Using the text below on proving the focal length of a concave mirror with coordinate geometry, explain in one to three sentences why the point of incidence has $h$ as its $y$ coordinate.

— Document segment —
--- START ---

I thought of proving this using coordinate geometry (and some trigonometry). I thought of proving it by proving that for a ray at an arbitrary height from the principal axis, parallel to it, the reflected ray will intersect the principal axis at a distance of $\dfrac{R}{2}$ from the centre of curvature, where $R$ is the radius of curvature of the concave mirror.

So, I plotted a concave mirror on a Cartesian Plane using the equation $x^2+y^2=R^2$ and also added a little constraint to make it look more like a concave mirror. The constraint was $x > 0$, $-R+1 \leq y \leq R-1$, but that's not the point here. Here's what the mirror looked like :

Concave mirror is plotted

Now, I assumed that the incident ray is parallel to the principal axis at a height of $h$ from it. So, it's equation becomes $y=h$. Let's take values of $h$ such that $0 \leq h \leq R -1.5$ for the sake of simplicity here. Now, to find the point of incidence of the ray on the mirror, I found out the point of intersection of the curves of the two equations obtained above. As the point of incidence is a part of the incident ray, so, it's $y$ coordinate is $h$. Let it's $x$ coordinate be $a$. So, $a^2+h^2=R^2 \implies a = \sqrt{R^2-h^2}$. Hence, the point of incidence becomes : $(\sqrt{R^2-h^2},h)$.

--- END ---

— Input data —
--- START ---

Values estimated by a neural network for possibly hypothetical materials

Within ML-r²SCAN+rVV10 with HSE06 band edges, Zr<sub>5</sub>Te<sub>6</sub> (10-10) [P-3m1]/CaF<sub>2</sub> (111) [Fm-3m] (remark: this method failed a lab check) is found to have a barrier height Φ<sub>Bn</sub> of 2.52 eV.

Within ML-r²SCAN+rVV10 with HSE06 band edges, Pt (111) [Fm-3m]/ZnSb<sub>2</sub>O<sub>6</sub> (100) [P4<sub>2</sub>/mnm] (remark: this method failed a lab check) is found to have a barrier height Φ<sub>Bn</sub> of 0.34 eV.

Pt (100) [Fm-3m]/ZnSb<sub>2</sub>O<sub>6</sub> (100) [P4<sub>2</sub>/mnm] was studied in ML-r²SCAN+rVV10 with HSE06 band edges (remark: this method failed a lab check), where its barrier height Φ<sub>Bn</sub> equals 0.24 eV.

Within ML-r²SCAN+rVV10 with HSE06 band edges, W<sub>2</sub>B (101) [I4/mcm]/Zn<sub>2</sub>SnO<sub>4</sub> (010) [Imma] [spinel (110)] (remark: this method failed a lab check) is found to have a barrier height Φ<sub>Bn</sub> of 0.16 eV.

Within ML-r²SCAN+rVV10 with HSE06 band edges, ZrAl<sub>3</sub> (101) [I4/mmm]/Ba<sub>3</sub>In<sub>2</sub>O<sub>6</sub> (001) [I4/mmm] (remark: this method failed a lab check) is found to have a barrier height Φ<sub>Bn</sub> of -0.38 eV.

Within ML-r²SCAN+rVV10 with HSE06 band edges, Fm-3m Au(111) on R-3m SrNiF6(11-20) (remark: this method failed a lab check) is found to have a barrier height Φ<sub>Bn</sub> of 0.53 eV.

Within ML-r²SCAN+rVV10 with HSE06 band edges, TiW (100) [Fd-3m] [bcc (100)]/KO (110) [Cmce] (remark: this method failed a lab check) is found to have a barrier height Φ<sub>Bn</sub> of 1.93 eV.

Within ML-r²SCAN+rVV10 with HSE06 band edges, C2/m NbTe2(20-1) on C2/m Sc2Si2O7(110) (remark: this method failed a lab check) is found to have a barrier height Φ<sub>Bn</sub> of 3.06 eV.

Im-3m Na(110) on I4/mcm KInTe2(100) was studied in ML-r²SCAN+rVV10 with HSE06 band edges (remark: this method failed a lab check), where its barrier height Φ<sub>Bn</sub> equals -0.14 eV.

TaN (100) [Fm-3m]/CaCN<sub>2</sub> (01-12) [R-3m] was studied in ML-r²SCAN+rVV10 with HSE06 band edges (remark: this method failed a lab check), where its barrier height Φ<sub>Bn</sub> equals 1.47 eV.

ScNi<sub>2</sub> (111) [Fd-3m]/WS<sub>2</sub> (0001) [P6<sub>3</sub>/mmc] was studied in ML-r²SCAN+rVV10 with HSE06 band edges (remark: this method failed a lab check), where its barrier height Φ<sub>Bn</sub> equals 0.61 eV.

Within ML-r²SCAN+rVV10 with HSE06 band edges, P63/mmc Mg(10-10) on P42/mnm TiO2(101) (remark: this method failed a lab check) is found to have a barrier height Φ<sub>Bn</sub> of 0.38 eV.

Within ML-r²SCAN+rVV10 with HSE06 band edges, V<sub>3</sub>Sb (111) [Pm-3n]/BaMg<sub>2</sub>As<sub>2</sub> (0001) [P-3m1] (remark: this method failed a lab check) is found to have a barrier height Φ<sub>Bn</sub> of 0.36 eV.

Within ML-r²SCAN+rVV10 with HSE06 band edges, NiSi (011) [Pnma]/BeSe (111)A [F-43m] (remark: this method failed a lab check) is found to have a barrier height Φ<sub>Bn</sub> of 1.53 eV.

Im-3m Cr(110) on R3m CsGeI3(11-20) was studied in ML-r²SCAN+rVV10 with HSE06 band edges (remark: this method failed a lab check), where its barrier height Φ<sub>Bn</sub> equals 0.88 eV.

Ti (10-11) [P6<sub>3</sub>/mmc]/BeSiN<sub>2</sub> (100) [Pna2<sub>1</sub>] was studied in ML-r²SCAN+rVV10 with HSE06 band edges (remark: this method failed a lab check), where its barrier height Φ<sub>Bn</sub> equals 2.96 eV.

TaAs<sub>2</sub> (20-1) [C2/m]/SrNiF<sub>6</sub> (10-10) [R-3m] was studied in ML-r²SCAN+rVV10 with HSE06 band edges (remark: this method failed a lab check), where its barrier height Φ<sub>Bn</sub> equals 0.47 eV.

C (0001) [P6<sub>3</sub>/mmc]/Ag<sub>2</sub>ZnSnS<sub>4</sub> (001) [I-42m] was studied in ML-r²SCAN+rVV10 with HSE06 band edges (remark: this method failed a lab check), where its barrier height Φ<sub>Bn</sub> equals 0.60 eV.

TiGe<sub>2</sub> (111) [Fddd]/SrCuAs (10-12) [P6<sub>3</sub>/mmc] was studied in ML-r²SCAN+rVV10 with HSE06 band edges (remark: this method failed a lab check), where its barrier height Φ<sub>Bn</sub> equals 0.54 eV.

Nb<sub>2</sub>GaC (0001) [P6<sub>3</sub>/mmc]/SnO<sub>2</sub> (10-10) [P3<sub>1</sub>21] was studied in ML-r²SCAN+rVV10 with HSE06 band edges (remark: this method failed a lab check), where its barrier height Φ<sub>Bn</sub> equals -0.16 eV.

Cu (111) [Fm-3m]/Bi<sub>2</sub>Se<sub>3</sub> (0001) [R-3m] was studied in ML-r²SCAN+rVV10 with HSE06 band edges (remark: this method failed a lab check), where its barrier height Φ<sub>Bn</sub> equals -0.87 eV.

Ag (100) [Fm-3m]/Ba<sub>3</sub>GeO (010) [Pnma] was studied in ML-r²SCAN+rVV10 with HSE06 band edges (remark: this method failed a lab check), where its barrier height Φ<sub>Bn</sub> equals 0.67 eV.

Within ML-r²SCAN+rVV10 with HSE06 band edges, AuSn (0001) [P6<sub>3</sub>/mmc]/C (111) [Fd-3m], lattice match 2 (remark: this method failed a lab check) is found to have a barrier height Φ<sub>Bn</sub> of 4.20 eV.

Ta<sub>2</sub>N (10-10) [P-31m]/HfS<sub>3</sub> (001) [P2<sub>1</sub>/m] was studied in ML-r²SCAN+rVV10 with HSE06 band edges (remark: this method failed a lab check), where its barrier height Φ<sub>Bn</sub> equals 0.13 eV.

--- END ---

— Exercise answer —
The incident ray is assumed to be parallel to the principal axis at a height of $h$ from it, so its equation is $y=h$. Because the point of incidence is a part of that ray, its $y$ coordinate is $h$.